Last month, during the Memorial Day Weekend, traffic waiting to enter Arches National Park backed up so far onto U.S. 191 that the Utah Highway Patrol temporarily shut off access to the redrock wonder. That dilemma prompted a suggestion by the park superintendent that perhaps the time had come to issue reservations for people hoping to visit Arches.
Visitation to Arches has been on somewhat of a meteoric rise. Superintendent Kate Cannon is predicting that visitation to her park will reach 1.5 million this year, while just five years ago it was at 1 million.
"I would say that level of visitation is beyond our current capacity," she told reporters.
But the superintendent's suggestion that reservations be required during the busy summer tourist season -- "We would give visitors certainty so they would know before they got here that they would get into Arches National Park," she said -- is not being welcomed by Moab area businesses.
Arches is not alone with crowding issues. Yosemite National Park's iconic valley is jammed from Memorial Day through Labor Day. Trying to find a parking spot on the South Rim of Grand Canyon National Park in the summer can be grueling. Elbows can help you get a good view of Old Faithful in Yellowstone National Park when it erupts during a warm August afternoon. October's leaf-peeping season brings tremendous stop-and-go conga lines to traffic winding along Skyline Drive in Shenandoah National Park or down the Blue Ridge Parkway.
With such crowding only expected to get worse -- and knowing that more crowding can have a negative impact on park resources (wildlife, vegetation, trails) -- do you think some national parks should implement a reservations system for visitors during the busiest of tourist seasons?
Comments
There are so many open questions here it is hard to provide a definitive answer. Will their be reservation fees? What's the penalty for not showing up? Will a reservation be required or just an option to get you to the front of the line? Will people be turned away at the gate when the park is half empty? If the issues is lack of gate capacity (as was the case in the Arches article) and traffic is backed up for miles, how does the guy with the reservation two miles back in line get in?
Yes.
It may be the only viable answer to a terribly difficult problem.
Demand based pricing would be far easier and less expensive to implement and would spread usage to periods of lesser demand.

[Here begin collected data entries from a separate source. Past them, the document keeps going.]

| crystal | symmetry | system | functional | result | experiment |
|---|---|---|---|---|---|
| Co<sub>2</sub>O<sub>6</sub>SbZn | P1, No. 1 | 121Sb Mössbauer effect | r2SCAN | chemical isomer shift of antimony with respect to InSb 7.15 mm/s; Sb Mössbauer quadrupole coupling constant e²qQ -2.39 mm/s; zz component of the Sb electric-field-gradient tensor in its principal axis system 5.44 ×10²¹ V/m²; EFG asymmetry parameter η at the Sb site 0.34 | - |
| Pd2Cu5Au | I4/mmm | - | r2SCAN | K<sub>0</sub> 167 GPa | - |
| F<sub>6</sub>K<sub>2</sub>MoTl | P2<sub>1</sub>/c, No. 14 | - | r²SCAN+U | depth of the other spin channel's band edge below the valence band maximum 1.74 eV; CBM offset between the two spin channels 0.13 eV | - |
| BaSn4Bi2 | C2/m | - | r²SCAN+rVV10 | DOS(E<sub>F</sub>) 0.39 per eV per atom | - |
| Ba<sub>2</sub>CuO<sub>6</sub>U | I4/mmm, No. 139 | - | r2SCAN | formation enthalpy -2.83 eV per atom | - |
| rhabdophane-type yttrium orthophosphate | - | - | r²SCAN shifted to the HSE06 gap | real part of the refractive index at 589 nm with the electric field perpendicular to c 1.64; n (E ∥ c, λ = 589 nm) 1.69 | YPO4 (xenotime, I41/amd): refractive index = 1.721 (at 589 nm, in the basal plane, natural mineral), refractive index = 1.816 (at 589 nm, along c) |
| CuRu<sub>3</sub>Zr<sub>4</sub> | Pmmm, No. 47 | - | r2SCAN | partial DOS of Zr 4d states at E<sub>F</sub> per eV and Zr atom 0.53; partial DOS of Ru 4d states at E<sub>F</sub> per eV and Ru atom 0.24; partial DOS of Cu 3d states at E<sub>F</sub> per eV and Cu atom 0.21 | - |
| AgGe<sub>4</sub>Te<sub>5</sub> | I4/mmm, No. 139 | - | r²SCAN+rVV10 | Ge–Te nearest-neighbor distance 2.89 Å; Ag–Te nearest-neighbor distance 2.94 Å | - |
Computed values

PBEsol run on In6Ga2BAl3Sb12 in P1 finished: mixing energy relative to In₂GaAlSb₄ and In₂BAlSb₄ in the Cm structure = -1.855 meV per atom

DFT results

B2GP-PLYP-D3(BJ)//ωB97X-D3(BJ) gives cleavage of the Co(CO)(N<sub>2</sub>)–NO bond in gas-phase Co(CO)(NO)(N<sub>2</sub>) (remark: not checked against measurements; the double hybrid and the other functionals disagree; spin-contaminated) a bond dissociation energy at 0 K of 0.61 eV. CCSD(T)//ωB97X-D3(BJ) gives the gas-phase bond fission of GeCl<sub>2</sub>I<sub>2</sub> yielding GeClI<sub>2</sub> + Cl (remark: not checked against measurements) a bond dissociation energy at 0 K of 3.60 eV.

compound & system & functional & remark & heat of reaction at 298 K (ΔH) [eV] \\
\hline
the reaction RhCp(CO)2(g) + SiHCl3(g) + 3/2 H2(g) → RhSi(s) + CpH(g) + 2 CO(g) + 3 HCl(g) & - & ωB97M(2) with measured sublimation enthalpies and rev-vdW-DF2's formation energy of the solid & the same calculation in ωB97M-V missed its lab check & 1.63 \\
reaction IrF6(g) + (CH3)3CNH2(g) → Ir(s) + CH3CCH(g) + HCN(g) + 6 HF(g) & - & ωB97M(2) with measured sublimation enthalpies & the same calculation in ωB97M-V missed its lab check & -2.34 \\
reaction Mo(PhEt)2(g) + 1/4 (CH3)3CNH2(g) → Mo(s) + 11/2 CH3CCH(g) + 1/4 CH3CN(g) & PhEt: ethylbenzene & ωB97M(2) with measured sublimation enthalpies & the same calculation in ωB97M-V missed its lab check & 9.60 \\
the reaction 3 Ir(Me-amd)(CO)2(g) + 10 SiH2I2(g) → Ir3Si5(s) + 5 SiI4(g) + 3 CH3CHNCH3(g) + 3 CH2NH(g) + 6 CO(g) + 17/2 H2(g) & Me-amd: N,N'-dimethylacetamidinate & ωB97M-V with measured sublimation enthalpies and rev-vdW-DF2's formation energy of the solid & this method missed its lab check & -1.01 \\
reaction 2 RuCl4(g) + 7/2 Si2H6(g) → Ru2Si3(s) + 4 SiCl2(g) + 21/2 H2(g) & - & ωB97M(2) with measured sublimation enthalpies and rev-vdW-DF2's formation energy of the solid & the same calculation in ωB97M-V missed its lab check & -9.65 \\
reaction Ir(acac)(CO)2(g) + 4 Al(CH3)3(g) → IrAl3(s) + AlH2(acac)(g) + 4 C2H2(g) + 2 CO(g) + 5 H2(g) + 4 CH4(g) & acac: acetylacetonate & ωB97M(2) with measured sublimation enthalpies and rev-vdW-DF2's formation energy of the solid & the same calculation in ωB97M-V missed its lab check & 6.72 \\
decomposition reaction Ni(CO)$_4$(g) → Ni(s) + 4CO(g) & - & ωB97M-V with measured sublimation enthalpies & this method missed its lab check & 0.74 \\
reaction Al(CH3CH(CH2)CH3)3(g) + Ni(EtCp)2(g) → NiAl(s) + 2 cyclo[C(CHCH3)CHCHCHCH](g) + 3 CH3C(CH2)CH3(g) + 5/2 H2(g) & - & ωB97M(2) with measured sublimation enthalpies and rev-vdW-DF2's formation energy of the solid & the same calculation in ωB97M-V missed its lab check & 3.23 \\
reaction Ru(dmpd)2(g) + 7 HCHO(g) → Ru(s) + 7 C2H2(g) + 7 CO(g) + 11 H2(g) & dmpd: 2,4-dimethylpentadienyl & ωB97M(2) with measured sublimation enthalpies & the same calculation in ωB97M-V missed its lab check & 16.01 \\
reaction Ti(N(CH3)2)2Cl2(g) + Si2Cl6(g) + 3 H2(g) → TiSi2(s) + 2 CH3NCH2(g) + 8 HCl(g) & - & ωB97M-V with measured sublimation enthalpies and rev-vdW-DF2's formation energy of the solid & this method missed its lab check & 7.69 \\
the reaction Co(Me-amd)2(g) + 6 SiH2Cl2(g) → CoSi2(s) + 2 CH3NC(CH3)NCH2(g) + 4 SiHCl3(g) + 5 H2(g) & Me-amd: N,N'-dimethylacetamidinate & ωB97M-V with measured sublimation enthalpies and rev-vdW-DF2's formation energy of the solid & this method missed its lab check & -0.37 \\
reaction NiCp(NO)(g) + 4 SiH2I2(g) → NiSi2(s) + CpH(g) + 2 SiI4(g) + 7/2 H2(g) + NO(g) & - & ωB97M-V with measured sublimation enthalpies and rev-vdW-DF2's formation energy of the solid & this method missed its lab check & -1.80 \\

In my own view of the issue, I have found that reservation systems work quite well. It can be offset with holding some back for first come first serve or no shows. Recent experience both at the Washington Monument and Mammoth Cave were very well done. Reservation systems should be implemented during the prime time seasons, it is an equitable approach, I would be opposed to demand based pricing, these are public lands, opportunities to visit them during prime time should not be based on the ability to pay. I am surprised the gateway communities would be opposed. They would stand to gain from these systems, as signs would indicate when the park is full, options would be to stay at local business establishments where reservations could be obtained. Really worked for me at those areas that have these systems. It did entail some advanced planning and /or flexibility when traveling, but it works.
sure. Anything to help the NPS and goold ole Canadian based Recreation.gov
But only if there are fees to do so. Perhaps the NPS should consider charging people to use the parks.
I love the campground reservation system through Recreation.gov. It's very comforting to know that I'll have a place to lay my little head when I arrive. And I don't have to pull into a park in the wee hours hoping I'll find an open campsite. I've actually had to cancel reservations twice and even that has worked very well. There's a $10 charge to cancel, but the balance of the reservation was credited back to my account before day's end.
My experience at Chaco Canyon is an excellent example. I called for a reservation about a week before I wanted to visit. The agent told me there was one reservable campsite left so I took it. I learned later that about half the sites there may be reserved and the other half are first come. It would have been a royal bummer to drive all the way out those reservation roads to find no room in the inn.
Once when I tried to reserve may favorite campsite at a Utah state park, the site was taken, but the reservation agent suggested that if I got there one day later, I could have the site for up to four nights.
I'd worry a little about having local businesses handling reservations. I don't recall where it was, but wasn't there an article in Traveler awhile ago telling of some abuses by a concessionaire who was able to manipulate a reservation system to the disadvantage of others.
It would probably cause fewer hard feelings if people knew well in advance that reservations were going to be needed. It would certainly reduce the disappointment of pulling up at a park entrance after a long, long drive (are we there yet?) only to learn the park is full.
Whatever happens, it's awfully clear that something needs to be done.
*Some*thing has to be done about Yosemite Valley. I suspect a reservation system might be the only solution.
Yellowstone, OTOH, isn't that bad, even in August (speaking as someone who's been there at some point during every month between May and October). Even Old Faithful in August can be uncrowded if you know what you're doing.
Oh, and if you make reservations a bloody year and a half ahead of time to stay in the park, with Xanterra holding a night's stay as a deposit for each location for all that time. They've got $200 of my money for that long just so that I can spend 2 nights at Roosevelt and 3 nights at Old Faithful in 2016. *That's* just WRONG.
Gee, at current interest rates, $200 for a year is less than $5.00. Seems like a small price to pay.